DRASTIC is the most widely used method to evaluate the intrinsic vulnerability not assigned to a specific chemical pollutant as e. g. nitrate. It evaluates the vunerability based on the hydrogeological structures of the site and considers seven factors (Aller et al., 1987):

  1. Depth to groundwater
  2. Recharge (Net)
  3. Aquifer media
  4. Soil media
  5. Topography (slope)
  6. Impact of unsaturated zone media
  7. Conductivity (hydraulic) of aquifer

Pollution potential is rated for each factor: for example, groundwater deeper than 100 m, the rate value is 1 while the depth between 0-5 m rated as 10. The factors are also weighted for their importance. Then, the vulnerability can be assessed by summing up these seven factors.

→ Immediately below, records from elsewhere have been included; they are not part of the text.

Estimates for ideal, clean interfaces

Within surrogate r²SCAN+rVV10, R3̄m NaInS₂(101̄1) grown on C2/m indium germanate (010) is found to have a work of separation of 0.79 J/m².
Pm3̄m ScPt(111) grown on P6/mmm LaGa₂(101̄1) was studied in surrogate r²SCAN+rVV10, where its work of separation equals 2.44 J/m².
Within surrogate r²SCAN+rVV10, Cmcm LaRh(010) grown on Im3̄m niobium(111) is found to have a work of separation of 2.44 J/m².
Within surrogate r²SCAN+rVV10, Pm3̄m ZrRu(100) grown on I4₁md tantalum arsenide (103) is found to have a work of separation of 3.5 J/m².
R3̄m GST124(0001) grown on I4₁/a CaZnF₄(001) was studied in surrogate r²SCAN+rVV10, where its work of separation equals 0.26 J/m².
Al₃Sc(111) on top of N-ended molybdenum mononitride (112̄0) was studied in surrogate r²SCAN+rVV10 (remark: this method has passed no lab check, and failed one on pairs that react), where its work of separation equals 2.5 J/m².
Fddd indium oxyfluoride (100) grown on F4̄3m aluminum phosphide (110) was studied in surrogate r²SCAN+rVV10, where its work of separation equals 1.87 J/m².
R3̄ La₄Ti₃O₁₂(011̄2) grown on R3̄c lanthanum aluminate (101̄1) was studied in surrogate r²SCAN+rVV10, where its work of separation equals 2.09 J/m².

  • Model-type NLIs: simple equation: Simple equations to estimate nitrate leaching were used by De Jong et al. (2007) in Canada: the authors combindes the amount of residual soil nitrogen, estimated from the annual nitrogen budget with an estimation of nitrate leaching using a simplified water balance.
  • Model-type NLIs, complex approaches: Furter information on the single models can be found in the comprehensive review of Buczko and Kuchenbuch (2010a).

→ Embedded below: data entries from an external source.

Estimated by a model fitted to DFT

formula, method, remark, work of separation [J/m²]
Pm-3n Mo3Ga(110) on Fm-3m Ag(110), ML-predicted r2SCAN+rVV10, -, 3.33
Mo (110)/Ga-ended 211 MAX-type Ti2GaC (0001) stack, ML-predicted r2SCAN+rVV10, "this method has passed no lab check, and failed one on pairs that react", 4.18
Pm-3m NdZn(100) on P41212 SiO2(100), ML-predicted r2SCAN+rVV10, this method failed a lab check: work of separation, 2.93
cubic VN (100)/anti-Ruddlesden-Popper Na4OI2 (001) stack, ML-predicted r2SCAN+rVV10, this method failed a lab check: work of separation, 0.26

Buczo and Kuchenbuch (2010a) summarised their review as follows:

  • NLIs developed from the “agricultural viewpoint” are usually restricted to the soil zone (what corresponds to the driving force and pressure ADWIs within the DPSLIR-framework in the FAIRWAY project) and estimate the N losses that leave the root zone. The fate of diffuse nitrogen losses – and their impact on the environment, are very much influenced by the properties of the unsaturated (vadose) zone beneath the root zone (thickness, hydraulic conductivity, texture, organic matter content) and the aquifer). The autors conclude, that it is not sufficient to estimate the amount of N that leaves the root zone alone (this is the reason why we introduce the Link indicator for the DPSLIR-framework).
  • The authors criticise a lack of calibration and validation of the NLIs against field data.
  • As each NLI is using another scaling, a comparison between them is hampered.
  • Especially composite NLIs show – related to the number of single components and their weighting – a low relative sensitivity for changing conditions.

Cannova et al. (2008) compiled a review on the modelling of N dynamics in order to assess environmental impact of cropped soils. The spacial scale of most of the models discussed (51 of 62 models studied) was the field scale, followed by the watershed scale (6 models) and the farm scale (4 models). Most of the models operating at farm and watershed scale are indicators.